By signing the Kyoto Protocol in the year 1997, the industrialised nations obliged themselves to reduce their greenhouse gas emissions between 2008 to 2012 by five per cent from levels measured in 1998. At the Climate Change Conference in Den Haag 2002, implementation of the protocol seemed to fail due to arguments over the specific rules for international trade with emission certificates and offsetting of carbon sinks. Farmland and forests are regarded as potential carbon sinks, since they can store greenhouse gas and various industrialised nations use them as an important indirect medium to reach their goals of climate control. Furthermore, the USA cancelled their Kyoto participation in March 2001 due to the feared economic costs.
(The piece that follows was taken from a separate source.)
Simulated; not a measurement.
{"formula": "Ba2CaCrO6", "space_group": "Fm-3m", "property": "refractive index and optical absorption", "method": {"name": "r²SCAN by independent particles, moved to HSE06's gap, without excitons, local fields, phonons or spin–orbit coupling", "program": "dft"}, "notes": ["The onsets share the error of HSE06's gap. In our tests on eight compounds of Cr, Fe, Co or Ni without moments, HSE06's gap was always wider than the measured one, by 0.5 to 2.3 eV, about as much as it lay above plain r²SCAN's."], "caution": "Some of these results are doubtful; see the notes after them.", "values": {"refractive_index_at_long_wavelengths": 2.54, "electronic_permittivity": 6.47, "refractive_index_at_589_nm": 3.32, "abbe_number": null, "onset_of_direct_absorption_at_1_per_μm_eV": 1.9, "onset_above_band_gap_eV": 0.25, "onset_of_direct_absorption_at_10_per_μm_eV": 2.23, "direct_absorption_at_589_nm_per_μm": 2.2, "efficiency_of_an_ideal_solar_cell_0.5_μm_thick_by_direct_absorption_percent": 21.9}, "structure": {"cell": {"a": 8.208}, "sites": [["Ba", "8c", 0.25, 0.25, 0.25], ["Ca", "4a", 0, 0, 0], ["Cr", "4b", 0.5, 0.5, 0.5], ["O", "24e", 0.2768, 0, 0]], "relaxed_in": "r²SCAN", "starting_structure": "a calculated one from the Open Quantum Materials Database"}, "ground_state": {"method": "r²SCAN", "program": "dft", "energy_above_hull_meV_per_atom": 98, "magnetic_order": "none"}, "notes_on_the_results": {"notes": ["The shift to HSE06's gap, of 0.93 eV, is probably set by d or f levels. It would then be false for the other transitions, and this spectrum far from the real one.", "Every transition is moved up by 0.93 eV, which makes the least direct gap 1.70 eV, as in HSE06. The band gap in HSE06 is 1.65 eV, and without phonons nothing is absorbed between the two.", "The transition across r²SCAN's least direct gap, at X, is forbidden or nearly so: its Kane energy 2|p|²/m is under 0.01 eV. No transition at that point up to 3.0 eV higher has a mean Kane energy of 1 eV.", "Up to 9 eV, the mean ε₂, smoothed by 0.1 eV, has peaks of 9.2 at 3.3 eV, 1.9 at 4.8 eV, 5.2 at 6.0 eV and 6.9 at 7.9 eV.", "Light of 589 nm lies above the direct gap, so the index there is the real part of a complex one, which we haven't tested and which can change fast with the wavelength. The index rises by 0.0468 from 656 to 486 nm, for an Abbe number of 49.9, which doesn't count, since the crystal absorbs at or near those wavelengths.", "Sunlight (AM1.5G) offers 23.9 mA/cm² above the band gap of 1.65 eV, of which a film 500 nm thick on a mirror, with no reflection at its front, absorbs 17.6 by direct transitions. With only the radiative loss of a perfect absorber with that gap, a film's efficiency would be 21.9%. That is as uncertain as the absorption near the edge.", "The shift exceeds the gap that it corrects, so the strength of the absorption near the edge is uncertain.", "The remaining notes are on the crystal's structure and ground state.", "At its size, the gap in r²SCAN is typically 20 to 40% too narrow, by our tests, and can be under half the real one."], "on_the_method": {"known_error": "In our test on pyrite, in which so large a shift was set by d levels, this method put the edge of absorption over 1 eV too high."}}, "run_times": {"this_property": ["HSE06 single point with band energies (10 atoms, 5×5×5 k-mesh, bands at 3 k-points): 11 s on 16 vCPUs (AMD EPYC).", "r²SCAN single point with independent-particle optics (10 atoms, 6×6×6 k-mesh, 91 bands, k·p interpolation between the k-points): 20 s on 4 vCPUs (AMD EPYC).", "r²SCAN single point with independent-particle optics (10 atoms, 6×6×6 k-mesh, 1 k-point for the optics, 34 empty bands): 9 s on 4 vCPUs (AMD EPYC).", "Together these used 4.9 vCPU-minutes."]}}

The remaining industrialised nations agreed on retaining the Kyoto Protocol during the climate negotiations in Bonn and Marrakesh at the end of 2001. This agreement now includes the unlimited emissions trading and the extensive offsetting of carbon sinks. Nevertheless, both directives significantly weaken the ecological effectiveness of the Kyoto Protocol. In particular, the free trade of excess emission permits, so-called "hot air", considerably diminishes actual greenhouse gas reduction. "Hot air" mainly stems from Russia and Ukraine, to which the Kyoto Protocol granted significantly more emission permits for the years 2008 to 2012 then their economy actually needs. According to ZEW calculations, if the original Kyoto obligations were met and the USA joined, global emissions would effectively decrease by seven per cent compared to the year 2010. If countries make use of potential sinks, however, this reduction falls to less than five percent. Without the USA, the world's current leader in emissions, and with rising demand for freely tradable emission permits, we see a zero net-positive reduction. The Eastern European oversupply of "hot air" is sufficient to completely cover the remaining industrialised nations' reduction needs. Even where we assume account that countries with "hot air" strategically limit their emission permit supply to drive up the prices, emissions decrease by only one per cent compared to 2010. Compared to 1990, this actually equates to an increase of global emissions by one third.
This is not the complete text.